Last year, Leamington Spa was praised for its place within the realm of video game production. Hailed as such by the Association for UK Interactive Entertainment, the local founding of Codemasters and the likes of Playground Games, Sega Hardlight, and Ubisoft all calling the town home certainly lent to Leamington Spa – or rather, ‘Silicon Spa’ – being recognised as a video games industry holy land, of sorts.
Of course, video gaming isn’t an insular industry. A tremendous range of elements go into both being a video game consumer and producer, with one of the primary ones now being live streaming.

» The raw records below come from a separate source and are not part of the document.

* a-Ga₁₆Ge₄₇Te₁₈Se₁₉: an ML model of a learned potential mass density 4.96 g/cm3
* a-Ga₃₅As₁₀Sb₁₈Te₂₈Se₉: an ML model of a learned potential mass density 5.28 g/cm3
* a-Ga₆₈Se₆S₂₆: an ML model of a learned potential mass density 4.27 g/cm3
* amorphous 72.6SiO₂·23.6La₂O₃·3.8Ta₂O₅: an ML model of a learned potential mass density 4.25 g/cm3
* a-Ge₂₀Si₁₉Sb₁₉Se₄₂: an ML model of a learned potential mass density 4.26 g/cm3
* amorphous 86.6SiO₂·10.3MgO·3.1Al₂O₃: an ML model of a learned potential mass density 2.25 g/cm3
* amorphous Si62La38 oxide: an ML model of a learned potential mass density 3.95 g/cm3
* amorphous 47.1La₂O₃·45.6SiO₂·7.4SrO: an ML model of a learned potential mass density 5.21 g/cm3
* amorphous Al62S38 oxynitride with 20% N: an ML model of a learned potential mass density 3.01 g/cm3
* amorphous 26.6Sc₂O₃·43SrO·30.4SiO₂: an ML model of a learned potential mass density 3.76 g/cm3
* amorphous Si71Sc22Ta7 oxynitride with 27% N: an ML model of a learned potential mass density 3.21 g/cm3
* a-Sb₇Te₉S₈₄: an ML model of a learned potential mass density 2.78 g/cm3
* amorphous Si50Sc28Ta22 oxide: an ML model of a learned potential mass density 3.83 g/cm3
* amorphous Al52Ni48 oxide: an ML model of a learned potential mass density 3.40 g/cm3
* a-Ge₄₇Sb₁₈S₃₅: an ML model of a learned potential mass density 4.31 g/cm3
* a-Ge₄₀Sb₅Te₂₃Se₃₂: an ML model of a learned potential mass density 4.99 g/cm3
* amorphous As30Ge9Si11Se50: an ML model of a learned potential mass density 3.90 g/cm3
* a-Ge₁₇Si₁₀Te₇₃: an ML model of a learned potential mass density 5.02 g/cm3
* amorphous 78SiO₂·13Al₂O₃·9TiO₂: an ML model of a learned potential mass density 2.31 g/cm3
* amorphous 37.6Y₂O₃·34MgO·24.1TeO₂·4.3Ta₂O₅: an ML model of a learned potential mass density 5.02 g/cm3
* a-As₁₆Te₄₆Se₃₈: an ML model of a learned potential mass density 5.04 g/cm3
* amorphous Se53Sr43Mg4 oxynitride with 12% N: an ML model of a learned potential mass density 4.07 g/cm3
* a-Ge₃₁Si₄₉Se₂₀: an ML model of a learned potential mass density 4.00 g/cm3
* amorphous 63SiO₂·26Al₂O₃·11Sc₂O₃: an ML model of a learned potential mass density 2.64 g/cm3
* a-Mg₀.₅₄Si₀.₄₆O₁.₃₃₂N₀.₀₈₅: an ML model of a learned potential mass density 2.70 g/cm3
* a-Si₀.₇₈Al₀.₁₉Y₀.₀₃O₁.₇₂₅N₀.₁₁: an ML model of a learned potential mass density 2.41 g/cm3
* a-Ge₈₁As₁₉: an ML model of a learned potential mass density 4.90 g/cm3
* a-Ge₄Si₁₀As₁₈S₆₈: an ML model of a learned potential mass density 2.31 g/cm3
* a-Ge₃₃Si₉Te₅₈: an ML model of a learned potential mass density 5.06 g/cm3
* a-Si₆As₇Sb₆Te₈₁: an ML model of a learned potential mass density 5.56 g/cm3
* amorphous 77TeO₂·23MgO: an ML model of a learned potential mass density 4.50 g/cm3
* amorphous 36.9La₂O₃·39.7SiO₂·18.4MgO·5Ta₂O₅: an ML model of a learned potential mass density 5.27 g/cm3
Estimates, from a fitted model

# ML-estimated lattice thermal conductivity [W/(m K)]; ML-estimated Debye temperature [K]; ML-estimated average volume per atom [Å³]; ML-estimated enthalpy of formation [eV per atom]
PBSn (F-43m, no. 216) is 56, 460, 17.20, -0.13
MnSb2Te (Cmce, no. 64) is 1.3, 170, 27.2, -0.25
Sr0.94Fe3.76Sb12.08Co0.24 is 1.6, 290, 22.7, -0.19
CuSb2 is 2.4, 240, 22.9, -0.03
DyFSe is 4.5, 280, 20.6, -3.13
NbKGeO5 is 1.5, 410, 14.65, -2.45
Bi2PdMgYb is 1.6, 150, 25.5, -0.67
Cu0.75Ag0.25InTe2 is 2.2, 180, 30.3, -0.32
Ta3Ni12Mo15C5 is 6.9, 430, 12.38, -0.23
Rb1.75K0.25Ir5 (P2_12_12_1, no. 19) is 3.8, 170, 22.1, 0.10
Mg2Ti10Ge2BiSb6 is 3.9, 320, 19.17, -0.62
Dy3Si12Rh4 is 4.9, 420, 16.15, -0.72
Pt2Ir (Fm-3m, no. 225) is 11, 300, 14.66, 0.07
CoSmP is 6.8, 350, 17.64, -1.13
Sr5Si2O6 is 2.1, 400, 17.82, -2.85
Sr3Sn4Ge2 (P21/c) is 1.6, 230, 29.8, -0.53
Bi12Ni4Ce is 1.1, 160, 25.9, -0.15
BSbTe3 is 0.9, 150, 29.0, 0.00
NVRu2 (Fm-3m, no. 225) is 9, 460, 11.29, -0.36
Sn0.995Pt0.005Se is 0.8, 190, 26.7, -0.45
Pt0.98Ir0.02Sb2 is 6.4, 290, 22.3, -0.55
Ag2BaTe2 is 0.50, 150, 29.7, -0.88
BaHfCo3Sb2P2 is 3.6, 310, 18.91, -0.73
Mn2.46Rh0.54P (Pmmm, no. 47) is 5.6, 410, 13.01, -0.50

{"compound": "orthorhombic FeYCa2O5", "space_group": "No. 36", "method": "ML-r2SCAN+U", "C33 [GPa]": 142}
{"compound": "orthorhombic MoTl2F5", "space_group": "No. 62", "method": "ML-r2SCAN+U", "C33 [GPa]": 47}
{"compound": "rhombohedral MoCu3Ta6Sr3", "space_group": "No. 166", "method": "ML-r2SCAN", "C33 [GPa]": 104}
{"compound": "orthorhombic SnNd2S5", "space_group": "No. 55", "method": "ML-r2SCAN", "C33 [GPa]": 151}
{"compound": "trigonal Sn3La9C2", "space_group": "No. 164", "method": "ML-r2SCAN", "C33 [GPa]": 89}
{"compound": "monoclinic In5V2Y3La3O24", "space_group": "No. 8", "method": "ML-r2SCAN+U", "C33 [GPa]": 184}
{"compound": "RuPdGaAl", "space_group": "Pmmm", "method": "ML-r2SCAN", "C33 [GPa]": 320}
{"compound": "rhombohedral GaAgSiO4", "space_group": "No. 148", "method": "ML-r2SCAN", "C33 [GPa]": 114}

For many, live streams are the go-to way to interact with video games both before and after buying a copy, which has helped to encourage many other businesses and entertainment platforms to go live.
UK’s growing fascination with live streaming
Live streaming has taken on a life of its own within social media circles, connecting people in real time and making exclusive events that users want to engage with in the moment. Twitch is the dedicated gaming version, with some 12 per cent of UK social media users saying they like the platform. It’s far from the only massively popular form of live streaming, though.
Beyond gaming, and sometimes for gaming live streams, Facebook Live, Instagram Live, TikTok, Twitter, LinkedIn, and YouTube are regularly turned to by Brits. With the exception of some of the features on YouTube or the business-centric LinkedIn, most of these offer a more passive experience for viewers, which is part of the appeal. People enjoy tuning in to see an event, discussion, or piece of entertainment unfold in real time. Where live streaming has been taken to a much higher level in terms of viewer options is in live casino games. These entertainment products stream live table games and live gameshow titles directly to the users who can bet on them in real time. Just before the wheel spins or the cards are dealt, viewers can pick their chips, bet on any of the outcomes, and see the results of the physical game. As it shows, there’s a lot of potential for the tech.
Leveraging live streaming across business
From staging events to selling products, live streaming can be utilised by just about any UK business that wants to get a boost or stand out from the crowd. It was only in September of this year that the British Library live-streamed its ‘Inspiring Entrepreneurs: Gaming for Business’ showcase from industry experts to the Leamington Spa Library and Information Centre. While the event wasn’t specifically about live streaming, it does demonstrate one of the ways that the tech can be utilised.
When an event is broadcast live through popular and accessible platforms, the very fact that it’s live will encourage onlookers to tune in. Throw in the chance to buy in real time, interact in real time, or even hint at limited-time or exclusive deals during, and you have a particularly attractive live event at the ready. On top of this even live streaming a sales event can often prove to be less costly while reaching a larger audience than an in-house one.
Beyond gaming, you can see a whole host of major brands already looking to exploit going live. Gucci launched its own remote video shopping service in the middle of 2020, and in July 2021, NYX Cosmetics ran a Y2K-themed live party in which viewers could buy products in real time. French store Printemps even got in on the game, hosting weekly live shopping streams from 2021.
From a fully interactive event to live viewing experiences, live streaming can be utilised by all kinds of businesses to help engage larger audiences and sell their brands.